Before my patch `console=` would call `param_setup_earlycon` which
would toggle the `earlycon_acpi_spcr_enable` flag true. This is
probably also the code that handled the naked `console` command too.

> > >
> > > + "console" enables the default console which might be overridden
> > > by ACPI SPCR and devicetree
> >
> > That's what this patch fixes. You need to specify `earlycon` in order
> > to get the ACPI SPCR or DT console.
>
> It sounds strange. earlycon is needed only for debugging. While
> ACPI SPRC or DT should define the preferred console by the platform.
>
> There are three levels of preference:
>
> + console= parameter defines the user preferred. It overrides
> everything.
>
> + ACPI SPCR or DT should define the preferred console by
> platform. It will be used when there is no user preference.
>
> + Kernel registers the first initialized console with tty driver
> when the is no preferred console by the user, ACPI SPCR, or DT.
>
> As I said, I would expect that early console is enabled only when
> earlycon parameter is defined on the command line.
>
> In each case, it seems that acpi_parse_spcr() and of_console_check()
> call add_preferred_console() even when earlycon is not defined
> on the commandline.
>

Currently the policy if SPCR is used for the default console is
determined by architectural policy. ARM64 enabled it, while x86 keeps
it disabled:
https://chromium.googlesource.com/chromiumos/third_party/kernel/+/refs/heads/chromeos-6.1/arch/arm64/kernel/acpi.c#229
https://chromium.googlesource.com/chromiumos/third_party/kernel/+/refs/heads/chromeos-6.1/arch/x86/kernel/acpi/boot.c#1748

I'm honestly not a fan of enabling the SPCR console by default. It
will slow down booting since things now need to get written to the
UART. It's useful for debugging problems before the real console
driver can register (ttyS0, etc). It would honestly be nice if kernel
OOPS/panics got written to the SPCR UART. The earlycon also has
problems in that the ACPI power resources can't be specified so we can
run into problems when the ttyS0 ACPI power resources get enumerated
and turned off because there isn't a driver registered yet. This can
cause the earlycon to die/hang since it just got powerd off.
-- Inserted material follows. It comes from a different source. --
["Zn", 0.0911, 0.7686, 0.8965], ["O", 0.3465, 0.1734, 0.6124], ["O", 0.1767, 0.8462, 0.9657], ["Zn", 0.6623, 0.9911, 0.6361], ["O", 0.833, 0.6671, 0.9649], ["O", 0.5869, 0.3679, 0.8999], ["O", 0.7536, 0.7239, 0.9063], ["O", 0.0061, 0.3182, 0.6605], ["O", 0.2307, 0.7578, 0.7623], ["Zn", 0.0759, 0.0039, 0.6959], ["O", 0.7624, 0.5165, 0.7363], ["Zn", 0.4048, 0.7407, 0.8927], ["O", 0.4069, 0.6394, 0.7696], ["O", 0.9899, 0.4949, 0.9665], ["Zn", 0.2032, 0.1207, 0.8945], ["Zn", 0.3025, 0.4412, 0.9411], ["Zn", 0.8238, 0.1627, 0.6828], ["Al", 0.2031, 0.7957, 0.7266], ["Zn", 0.4384, 0.8464, 0.7768], ["O", 0.4998, 0.5027, 0.6121], ["O", 0.6419, 0.1867, 0.8631], ["O", 0.0439, 0.6394, 0.7182], ["O", 0.1638, 0.837, 0.6143], ["Zn", 0.4402, 0.4392, 0.8897], ["O", 0.6548, 0.3386, 0.9637], ["O", 0.1446, 0.1655, 0.8592], ["O", 0.0102, 0.9885, 0.9655], ["Zn", 0.3175, 0.6597, 0.684], ["Zn", 0.4848, 0.3103, 0.9404], ["O", 0.3737, 0.0941, 0.8841], ["O", 0.0945, 0.9639, 0.7901], ["O", 0.3611, 0.8187, 0.7099], ["Zn", 0.1906, 0.0384, 0.637], ["O", 0.4964, 0.4965, 0.9628], ["Zn", 0.7816, 0.8203, 0.8712], ["Zn", 0.8771, 0.6423, 0.7008], ["Zn", 0.5905, 0.7262, 0.7508], ["O", 0.1633, 0.6458, 0.6587], ["O", 0.6726, 0.1836, 0.6594], ["O", 0.5631, 0.6777, 0.7119], ["Al", 0.9989, 0.1641, 0.637], ["Al", 0.1679, 0.9961, 0.9512], ["Zn", 0.8801, 0.4504, 0.7616], ["O", 0.6663, 0.3414, 0.6135], ["O", 0.5552, 0.9197, 0.9166], ["Zn", 0.2008, 0.3397, 0.6799], ["O", 0.7833, 0.9917, 0.8619], ["O", 0.581, 0.9766, 0.8061], ["O", 0.8391, 0.0235, 0.6591], ["O", 0.8351, 0.1695, 0.965], ["Al", 0.6518, 0.1337, 0.7408], ["O", 0.8497, 0.4907, 0.6697], ["O", 0.425, 0.8659, 0.862], ["Zn", 0.8361, 0.338, 0.6355], ["Zn", 0.0573, 0.318, 0.7987], ["Zn", 0.502, 0.1578, 0.6332], ["O", 0.6725, 0.8346, 0.613], ["Zn", 0.8515, 0.9931, 0.7478], ["O", 0.662, 0.6493, 0.6581], ["Al", 0.5153, 0.2523, 0.8668], ["Zn", 0.4052, 0.0137, 0.693], ["O", 0.314, 0.2937, 0.9169], ["O", 0.3264, 0.6613, 0.9642], ["Zn", 0.769, 0.5425, 0.8934], ["O", 0.8476, 0.6742, 0.6141], ["O", 0.5326, 0.3998, 0.692], ["O", 0.3666, 0.5211, 0.6674], ["O", 0.1309, 0.1491, 0.6643]]}, "definitions": "The barrier for holes is the channel's valence edge less the insulator's, and that for electrons is the insulator's conduction edge less the channel's. By our own rule, the glass's valence edge passes over one filled level for every 20 anions, which in oxides usually puts it 0.2 to 0.7 eV under the highest, and with nitrogen can put it further. Its conduction edge passes over up to as many empty levels that are spread over fewer than ten atoms.", "run_times": ["r²SCAN and HSE06 on the channel's crystal (8 atoms): 8 s on 16 vCPUs (Intel Xeon).", "melt, quench and vibrations of the glass with PET-MAD, 6 runs (131 atoms): 2,830 to 7,394 s each on 4 vCPUs (AMD EPYC).", "r²SCAN relaxation of the glass in the DFT code, 6 runs (131 atoms): 247 to 919 s each on 16 vCPUs (AMD EPYC).", "levels of the glass in the DFT code, once with HSE06 and twice with dielectric-dependent PBE0, 6 runs (131 atoms): 426 to 666 s each on 16 vCPUs (AMD EPYC).", "melt and quench of the insulator on the channel with PET-MAD, 10 runs (309 atoms): 797 to 2,002 s each on 16 vCPUs (AMD EPYC, Intel Xeon).", "r²SCAN relaxation of the stack in the DFT code, 10 runs (405 atoms): 226 to 1,114 s each on 16 vCPUs (AMD EPYC, Intel Xeon)."]}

But I
digress :)

> > I don't see the `console` (without the =) documented:
> > https://www.kernel.org/doc/html/v6.1/admin-guide/kernel-parameters.html.
> > I'm guessing this is an undocumented "feature" that snuck in while the
> > `earlycon` stuff was being added.
>
> Honestly, I do not see where the "console" without '=' is handled.
> console_setup() does not check if the @str parameter is NULL.
>
>
> Anyway, the behavior already is complicated. But it might still
> make some sense when:
>
> + "earlycon" parameter would try to call param_setup_earlycon()
> with @val from "console=val" parameter. It reduces cut&paste.
>
> + "console=" causes that "ttynull" driver gets preferred. Which might
> cause that no console driver gets registered at all. [*]
>
> But seems to be yet another level of craziness when "console" or
> "console=" would affect whether the early console will try
> to be defined via ACPI SPCR or not.
>
> I believe that this patch solves the problem. But it looks
> like a workaround which makes the logic even more tricky/hacky.
>
>
> IMHO, the right fix is to make sure that param_setup_earlycon()
> should get called only when "earlycon" is defined on the commandline.

We can do that, but it will remove the `console=uart,mmio,XXXX`
handling. IMO that's the correct thing to do, but I suspect there are
a lot of people that depend on it.

>
> Best Regards,
> Petr